From the chamber, the gas moves into a PVC pipe filled with water — "the bubbler, to make sure backfires don't blow this whole thing up," Cope explains. Then another tube sends the gas straight to the four-horsepower combustion motor, which suddenly chugs to life.
It didn't run long before a backfire shut it off. But, hey, Tailpipe has to admit: It did run.
"This technology has been out there for a while," Cope said, "but [the oil industry] has done whatever it could to stop the progress and silence the people who know about it."
So Cope and Kaehele have solved the world's energy problems? And Cope and Kaehele will soon make an appearance on the Forbes 400 list?
Er, not so fast, says University of Southern California chemistry professor Stephen E. Bradforth, an expert on molecular dynamics and water chemistry.
"People have known about electrolysis producing hydrogen for 200 years," Bradforth says in a phone interview, after the 'Pipe has described Cope's contraption. "What they've done is kind of novel in terms of burning just the hydrogen, but the chemistry back-end of this is nothing new. It sounds like they've created a garage version of a chemistry class demonstration."
Sorry, this is not a solution to our energy crisis, Bradforth says. "Turning water into fuel is just not energy efficient," he says. "It uses more power than it creates. If there were an efficient way to run a motor using electrolysis, we would all already be driving water cars."
The B-movie version of the story suggests that skeptics like Bradforth are part of the Big Oil conspiracy theory. You want cars that run on water? Hah, we have vays of eliminating leetle backyard science punks like you.
This amuses Bradforth (of course!). "Let them have their fantasies," he says tolerantly.
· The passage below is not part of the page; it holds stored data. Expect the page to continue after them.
Computed values

- hexagonal tungsten(IV) sulfide (WS2) [P63/mmc], isolated sheet, 2 layers: DFT-LDA valence band maximum below the vacuum level 5.50 eV; vs experiment: WS2 (R3m): ionisation energy = 5.74 eV (film, 1 layer)
- scheelite-type INaO4, (0 0 1)-oriented surface, 11.4 Å film: PET-OMat-S (machine-learned potential) surface energy per unit area 0.15 J m-2
- tetragonal caesium superoxide [I4/mmm], (1 0 0)-oriented surface, 8.9 Å film: r2SCAN meta-GGA density of states N(E) averaged over approximately E_F ± 0.2 eV 2.166 states/eV per atom
- defect chalcopyrite Al2CdTe4, neutral Te-on-Al antisite defect (TeAl) (site 1 of 2), 35-atom cell, from the pure elements: PET-OMat-S (machine-learned potential) formation energy E_f 2.62 eV
- triclinic S4Se2Sn3 [P-1]: PBEsol+D3 calculated band gap E_g 0.77 eV
- trigonal Au6Cs4S5 [P31m], neutral vacant Cs site (VCs) (13-fold site), 30-atom cell: r²SCAN+D3(BJ) net spin magnetisation per cell 1 μB, maximum spin magnetic moment on a single atom 0.133 μB
- monoclinic Ge3Ir4Ni4Si5 [Pm]: DFT (PBEsol) lattice parameter along the a axis 5.936 Å, cell length b 3.444 Å, length of lattice vector c 10.61 Å, ρ 10.42 g/cm³, mean nearest-neighbour (NN) spacing 2.354 Å, angle between the a and c axes of the conventional cell 90.05 °
- trigonal As2Ga3Sb [P3m1], Ge substitutional on Sb (GeSb) (site 2 of 2), 1 in 6: r2SCAN meta-GGA ΔE_sub 0.35 eV
- tetragonal AuCsO [I4/mmm]: SevenNet-l3i5 (machine-learned potential) heat of formation -0.85 eV/atom
- monoclinic GeI3Na [P21/m], isolated sheet, 2 layers: PBE0@PBE calculated band gap E_g 4.12 eV
- LiSc2Pt [Fm-3m], (110) surface, 9.2 Å film: DFT (PBEsol) density of states N(E) averaged over approximately E_F ± 0.2 eV 1.019 states/eV per atom
- hexagonal NbTe4W [P-6m2], neutral W-on-Nb antisite defect (WNb), 24-atom cell: rev-vdW-DF2 mean outward relaxation of the nearest neighbours around the defect -0.054 Å, largest atomic shift in the host crystal 0.129 Å
- orthorhombic Bi4O4SeTe [Cmmm]: DFT (PBEsol) ρ 9.627 g/cm³, mean nearest-neighbour (NN) spacing 2.526 Å, mean separation ⟨d⟩ between selenium and its 20 closest neighbors 3.586 Å, mean separation ⟨d⟩ between tellurium and its 20 closest neighbors 3.587 Å
- trigonal C2SiTi [P3m1], neutral vacant Ti site (VTi) (site 2 of 4), 48-atom cell: DFT (PBE) mean outward relaxation of the nearest neighbours around the defect 0.187 Å, largest atomic shift in the host crystal 0.247 Å
- orthorhombic Al4Bi2O9 [Pbam], neutral vacant O site (VO) (site 3 of 4), 30-atom cell: AM05 calculated maximum gap around the Fermi energy 1.555 eV, calculated electronic gap between occupied and empty levels 1.555 eV
- trigonal HfMoN2 [P3m1], Zr substitutional on Hf (ZrHf), 1 in 9: DFT (PBEsol) lattice parameter along the a axis 2.976 Å, length of lattice vector c 5.503 Å, mean dopant–neighbour distance over the 6 closest atoms 2.275 Å, relative change in volume per atom 0.186 %
- PdNiSi2 [Pmn21], (010) surface, 5.4 Å film: DFT (PBEsol) surface energy per unit area 1.94 J m-2
- monoclinic BiGe2SbTe5 [Cm], (0 1 0)-oriented surface, 12.1 Å film: DFT (PBEsol) valence band maximum below the vacuum level 4.59 eV
- SnGe2SeTe2 [P3m1], neutral Sn-on-Ge antisite (6-fold site), 24-atom cell: DFT (PBE) mean outward relaxation of the nearest neighbours around the defect 0.076 Å, largest atomic shift in the host crystal 0.102 Å
- CsCl [Pm-3m], (110) surface, 11.2 Å film: PET-OMat-S (machine-learned potential) surface energy per unit area 0.14 J m-2
- monoclinic GeO8Si3 [P2/m], Ga substitutional on Si (GaSi) (site 2 of 2), 1 in 12: r2SCAN meta-GGA ΔE_sub 4.40 eV
- monoclinic N5Ti3Zr2 [C2/m], (0 0 1)-oriented surface, 19.5 Å film: DFT (PBEsol) surface energy per unit area 2.16 J m-2
- tetragonal NbRu2Ti [P4/mmm], (1 1 0)-oriented surface, 6.6 Å film: r2SCAN meta-GGA E_vac − E_F 4.58 eV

Dressing for a Warm Climate
Kyra Jachode is no fool. She can see past South Florida's SUV-clogged freeways, past its landfills and pollution-degraded Everglades. Someday, she thinks, even the clothes horses who gallop between the Galleria and the Aventura Mall will be inspecting labels not for trendy names but for trendy — and eco-friendly — fabrics.
OK, so that future may be a long way off. Fortunately Jachode only just turned 21. She recently won a berth in the South Florida Student Designer Competition, becoming one of six invited to show original designs to the international audience that gathered for last Wednesday's opening night of Miami Fashion Week.
Jachode chose a babydoll dress and matching vest, both made of hemp, bamboo, and silk, with wooden buttons in back sewn with Egyptian cotton. None of those oil-based synthetic fabrics such as polyester. And no materials from Indonesian sweatshops.